A hardware looper at the end of a modular chain lets performers 'grab licks' and layer them without controlling the modular continuously
Blawan describes a Boss RC looper placed after the delay and reverb at the end of his modular chain as ‘the basis of the whole’ live setup. Rather than managing the modular’s parameters continuously during performance, he uses the modular to generate material — ‘grabbing licks’ — then loops those licks into the RC looper, which holds them while he creates new material. The looper’s large faders provide tactile mixing without small button errors. This approach decouples sound generation (modular) from arrangement/mixing (looper): the performer can step back, think, and build structure.
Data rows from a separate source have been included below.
Relaxed structures: Ge2Sb4SeTe7

In Ge2Sb4SeTe7, one Te atom in 14 (site 2 of 7) was replaced by Br or I. All runs used one cell of 28 atoms, in which the atoms and the lattice relaxed.

Ge2Sb4SeTe7 (Pm), relaxed in rev-vdW-DF2 (VASP):
{"group": "Pm", "cell": {"a": 7.34, "b": 4.257, "c": 13.904, "beta": 100.3}, "sites": [["Ge", "1a", 0.569, 0, 0.71], ["Ge", "1b", 0.0718, 0.5, 0.7125], ["Sb", "1a", 0.4337, 0, 0.2804], ["Sb", "1a", 0.992, 0, 0.9954], ["Sb", "1b", 0.509, 0.5, 0.0013], ["Sb", "1b", 0.9159, 0.5, 0.2729], ["Se", "1a", 0.7113, 0, 0.1337], ["Te", "1a", 0.1303, 0, 0.3984], ["Te", "1a", 0.2929, 0, 0.8736], ["Te", "1a", 0.8706, 0, 0.6074], ["Te", "1b", 0.2121, 0.5, 0.1356], ["Te", "1b", 0.3662, 0.5, 0.6054], ["Te", "1b", 0.6387, 0.5, 0.4088], ["Te", "1b", 0.7866, 0.5, 0.8648]]}

Br substituting for Te (site 2 of 7) in Ge2Sb4SeTe7 (Pm), 1 in 14, relaxed in r2SCAN+rVV10 (VASP):
28
Lattice="-7.2749 4.2082 0.0094 -7.2749 -4.2082 0.0094 4.8333 0 14.0333" pbc="T T T"
Sb -0.055 0 0.037
Se -2.416 0 1.824
Te -6.052 -2.08 1.871
Te -6.052 2.08 1.871
Se -9.753 0 2.217
Sb -8.579 -2.055 3.739
Sb -8.579 2.055 3.739
Sb -12.023 0 3.876
Sb -4.804 0 3.925
Te -7.3 0 5.488
Br -0.091 0 5.486
Te -3.626 -2.117 5.634
Te -3.626 2.117 5.634
Te -6.065 -2.101 8.632
Te -9.687 0 8.649
Te -6.065 2.101 8.632
Te -2.437 0 8.654
Ge -1.217 -2.105 10.038
Ge 2.414 0 10.014
Ge -1.217 2.105 10.038
Ge -4.868 0 10.059
Te -3.617 -2.138 12.169
Te -3.617 2.138 12.169
Te -7.305 0 12.304
Te 0.012 0 12.264
Sb -6.017 -2.118 13.945
Sb -2.535 0 13.911
Sb -6.017 2.118 13.945

Br substituting for Te (site 2 of 7) in Ge2Sb4SeTe7 (Pm), 1 in 14, relaxed in rev-vdW-DF2 (VASP):
28
Lattice="-7.3237 4.2413 0.0124 -7.3237 -4.2413 0.0124 4.8596 0 13.8139" pbc="T T T"
Sb -0.047 0 0.018
Se -2.454 0 1.833
Te -6.091 -2.097 1.877
Te -6.091 2.097 1.877
Se -9.809 0 2.15
Sb -8.647 -2.065 3.743
Sb -8.647 2.065 3.743
Sb -12.101 0 3.862
Sb -4.832 0 3.923
Br -0.068 0 5.446
Te -7.359 0 5.511
Te -3.645 -2.136 5.646
Te -3.645 2.136 5.646
Te -6.114 -2.112 8.403
Te -9.758 0 8.422
Te -2.467 0 8.432
Te -6.114 2.112 8.403
Ge -1.225 -2.118 9.837
Ge 2.42 0 9.799
Ge -1.225 2.118 9.837
Ge -4.911 0 9.86
Te -3.658 -2.155 11.957
Te -0.002 0 12.043
Te -3.658 2.155 11.957
Te -7.362 0 12.09
Sb -2.543 0 13.71
Sb -6.058 -2.136 13.767
Sb -6.058 2.136 13.767

I substituting for Te (site 2 of 7) in Ge2Sb4SeTe7 (Pm), 1 in 14, relaxed in r2SCAN+rVV10 (VASP):
28
Lattice="-7.3001 4.2595 0.0169 -7.3001 -4.2595 0.0169 4.8358 0 13.9372" pbc="T T T"
Sb -0.051 0 0.021
Se -2.447 0 1.819
Te -6.08 -2.108 1.856
Te -6.08 2.108 1.856
Se -9.771 0 2.078
Sb -8.641 -2.052 3.671
Sb -8.641 2.052 3.671
Sb -12.05 0 3.768
Sb -4.827 0 3.862
Te -7.354 0 5.412
Te -3.648 -2.149 5.548
I -0.036 0 5.549
Te -3.648 2.149 5.548
Te -6.094 -2.109 8.641
Te -9.733 0 8.616
Te -6.094 2.109 8.641
Te -2.448 0 8.658
Ge -1.233 -2.148 10.013
Ge 2.428 0 9.971
Ge -1.233 2.148 10.013
Ge -4.886 0 10.066
Te -3.667 -2.159 12.119
Te -3.667 2.159 12.119
Te -0.002 0 12.169
Te -7.328 0 12.263
Sb -2.489 0 13.786
Sb -6.071 -2.162 13.898
Sb -6.071 2.162 13.898

I substituting for Te (site 2 of 7) in Ge2Sb4SeTe7 (Pm), 1 in 14, relaxed in rev-vdW-DF2 (VASP):
28
Lattice="-7.3466 4.2701 0.0163 -7.3466 -4.2701 0.0163 4.8675 0 13.7777" pbc="T T T"
Sb -0.052 0 0.034
Se -2.464 0 1.833
Te -6.114 -2.112 1.869
Te -6.114 2.112 1.869
Se -9.828 0 2.049
Sb -8.69 -2.059 3.688
Sb -8.69 2.059 3.688
Sb -12.108 0 3.795
Sb -4.849 0 3.908
Te -7.4 0 5.469
Te -3.662 -2.157 5.604
I -0.054 0 5.563
Te -3.662 2.157 5.604
Te -6.128 -2.106 8.43
Te -9.795 0 8.407
Te -6.128 2.106 8.43
Te -2.5 0 8.454
Ge -1.242 -2.145 9.826
Ge 2.43 0 9.794
Ge -1.242 2.145 9.826
Ge -4.935 0 9.906
Te -3.679 -2.168 11.944
Te -3.679 2.168 11.944
Te 0.003 0 11.992
Te -7.388 0 12.079
Sb -6.098 -2.161 13.729
Sb -2.529 0 13.656
Sb -6.098 2.161 13.729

Without this kind of stateful capture device, improvising solo on a modular creates ‘tunnel vision’ with no ability to layer or structure in real time.
Examples
Blawan’s live rig end-of-chain: modular → delay (Bug Brand analog bucket brigade) → reverb (Strymon Big Sky) → Boss RC looper. The looper captures segments and mixes them via faders. This is ‘how I can create structure with one oscillator in a room.‘
Assessment
Explain what problem a looper solves that a sequencer cannot in a live modular context. Design a signal chain for a one-person improvised modular live set, identifying where a looper would fit and what it would replace. What are the trade-offs of looping vs. playing everything in real time?